-- TASK DETAILS --
According to the forum thread on calling a function with and without apply, what is the purpose of APPLY?

-- SELECTED EXCERPT --
··········
Difference between (apply #'somefunc args) and (somefunc args)

Question

While reading Paul Graham's On Lisp I found the following function in Chapter 4, Utility Functions.

(defun symb (&rest args)
  (values (intern (apply #'mkstr args)))) ;; mkstr function is "applied"
;; which evaluates like in the following example:
> (symb nil T :a)
NILTA

I would like to understand what is the difference with the following function, slightly different:

(defun symb1 (&rest args)
  (values (intern (mkstr args)))) ;; directly calling mkstr
;; which evaluates like in the following example:
> (symb1 nil T :a)
|(NIL T A)|

In this second version, mkstr is directly evaluated with args arguments, but I don't understand why we need to do (apply #'mkstr ...) in the original.

Answer 1

The purpose of APPLY is to call functions with computed argument lists.

Imagine the user enters some arguments and we want to call the function WRITE. WRITE takes a lot of possible arguments. The first argument is the object to print the rest are keyword value options:

possible keyword arguments for WRITE:

array base case circle escape gensym
length level lines miser-width pprint-dispatch
pretty radix readably right-margin stream

Let's read the argument list as a list using READ and call WRITE via APPLY with the argument list:

CL-USER 30 > (loop for input = (read)
··········
-- SOURCE DATA --
DFT results

## In3BAs2Sb2 (#8)
HISS+SOC results
calculated smallest direct gap: 0.444 eV

## BSe (#164), two-dimensional structure, 3 layers
LDA+SOC results
CBM depth below vacuum: 3.23 eV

tetragonal Hf4MoPd3 in P4/mmm / r2SCAN / NN Hf–Mo separation: 2.82 Å / NN Hf–Pd separation: 2.86 Å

Calculated properties

r2SCAN gives ScCu₂AlO₄ (space group P-3m1) an enthalpy of formation of -2.37 eV atom⁻¹.
vdW-DF2 predicts that InGeTe (space group R-3m) has a volume per atom of 36.2 A^3/atom.
HSE06 gives TiGeO4 (space group I-4m2) a calculated minimum direct band gap of 4.284 eV.
TM predicts that LaLuCo₂Si₂ (space group Imma) (uniaxial [100] strain of +2.4%) has a DOS near EF (about ±0.4 eV) of 0.637 states/eV per atom.
r2SCAN gives GeSn9 (space group R3m) a volume per atom of 34.1 A^3/atom.
r²SCAN-L predicts that TiWC (space group I41md) has a DOS near EF (about ±0.4 eV) of 0.423 states/eV per atom.
HSE06+D3 predicts that Bi₂OS₂ (space group P4/nmm) (remark: without LO-TO splitting) has a highest-frequency Γ mode without LO–TO splitting of 497 cm-1.
r2SCAN predicts that In₃AlSbAs₃ (space group Amm2) has a calculated electronic band gap of 0.29 eV.
PET-OMAD-S (machine-learned potential) predicts that Ga2B2AsBi3 (space group C2) has a B0 of 61 GPa.
HSE06 gives HfAlC₂ (space group P4/mmm) (uniaxial [001] strain of +1.2%) a frequency of the lowest Γ-point optical mode (negative values denote imaginary frequencies) of 187.9 cm-1.
PBEsol+DMFT predicts that Rh₂Sn₃Pb (space group Fmm2) has a largest lasting magnetic moment of any d shell in the paramagnetic regime of 0.041 Bohr magnetons, a highest instantaneous on-site magnetic moment of the d electrons of 1.156 Bohr magnetons and a quasiparticle mass renormalisation of 1.068.
LDA gives NaBeAs (space group P-6m2) a B0 of 51 GPa.
PBEsol predicts that Ta4WC2N3 (space group P3m1) has a B0 of 355 GPa.
r2SCAN gives ScNi₄Cu (space group F-43m) a calculated electronic band gap of 0.00 eV.
HISS predicts that LaGaTeSe (space group Pmc2₁) has a calculated electronic band gap of 0.87 eV.
DD-r²SCANH gives Cs₂RbGaF₆ (space group R-3) a calculated electronic band gap of 11.89 eV.
MACE-MPA-0 (machine-learned potential) gives NaGaI₄ (space group I-4) a Hill shear modulus of 1.56 GPa, a Young's modulus (Voigt–Reuss–Hill average) of 4.04 GPa, an elastic tensor component C11 of 3.41 GPa, an elastic tensor component C12 of 2.21 GPa, an elastic tensor component C13 of 3.63 GPa and an elastic tensor component C33 of 9.04 GPa.
HSE06 gives TaMoW₂ (space group Fm-3m) a DOS near EF (about ±0.2 eV) of 0.307 states/eV per atom.
r2SCAN gives LaPdCo4 (space group Cmmm) (remark: without LO-TO splitting) a highest-frequency Γ mode without LO–TO splitting of 301 cm-1.
HSE06 predicts that CaInFeF6 (space group P3m1) (remark: without LO-TO splitting) has a highest-frequency Γ mode without LO–TO splitting of 539 cm-1.
PBEsol predicts that YAgTe₂ (space group P2/m) (remark: doubtful) has a direction-averaged optical dielectric constant of 11.34, a Tr(κL)/3 at 300 K of 0.923 W m-1 K-1, a directionally averaged lattice thermal conductivity at 300 K without isotope scattering of 0.924 W m-1 K-1 and a directionally averaged long-wavelength refractive index of 3.367.
MS0 gives Al3PAsSb (space group Imm2) a volume per atom of 24.3 A^3/atom.
HSE06+BSE predicts that Ag₂VPO₆ (space group C2/m) ((010)-plane biaxial strain: +2%) has an Eb^exc of the direct-exciton ground state of 0.917 eV and a first bright exciton energy EX of 2.910 eV.
r2SCAN gives LaY₂Cu (space group P4mm) an enthalpy of formation of -0.04 eV atom⁻¹.
r2SCAN gives SrPdO3 (space group Cmcm) a volume per atom of 12.3 A^3/atom.
rVV10 predicts that monoclinic GaTe (space group C2/m) (+3% uniaxial strain along [010]) has a volume per atom of 31.7 A^3/atom. In experiments on unstrained GaTe (C2/m), the volume is 29.94 Å³/atom (diffraction).
PBEsol predicts that CoCu₂In₂ (space group P3m1) (under 16 GPa pressure) has a DOS near EF (about ±0.2 eV) of 0.660 states/eV per atom and a maximum atom-resolved spin moment of 0.000 Bohr magnetons.
PBEsol gives ordered Hg₀.₅Zn₀.₅S (space group Pna2₁) ((001)-plane biaxial strain: +2%) a calculated minimum direct band gap of 0.645 eV.
HSE06 predicts that Rb2AuI (space group R-3m) has a calculated electronic band gap of 3.50 eV.
HSE06 gives Sr₂PdAuN (space group P4/mmm) an enthalpy of formation of -0.41 eV atom⁻¹.
PBEsol predicts that Al₂HfZn₃ (space group P4/mmm) has a product of resistivity and electron mean free path along the c direction of 34.39 10⁻¹⁶ Ω m².
PET-OMAD-S (machine-learned potential) gives In₃PS₃ (space group Cm) (using the In₃AsS₃ cell parameters) a frequency of the lowest Γ-point optical mode (negative values denote imaginary frequencies) of 26.34 cm-1.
··········
-- REPLY TO THE EXERCISE --
To call functions with computed argument lists.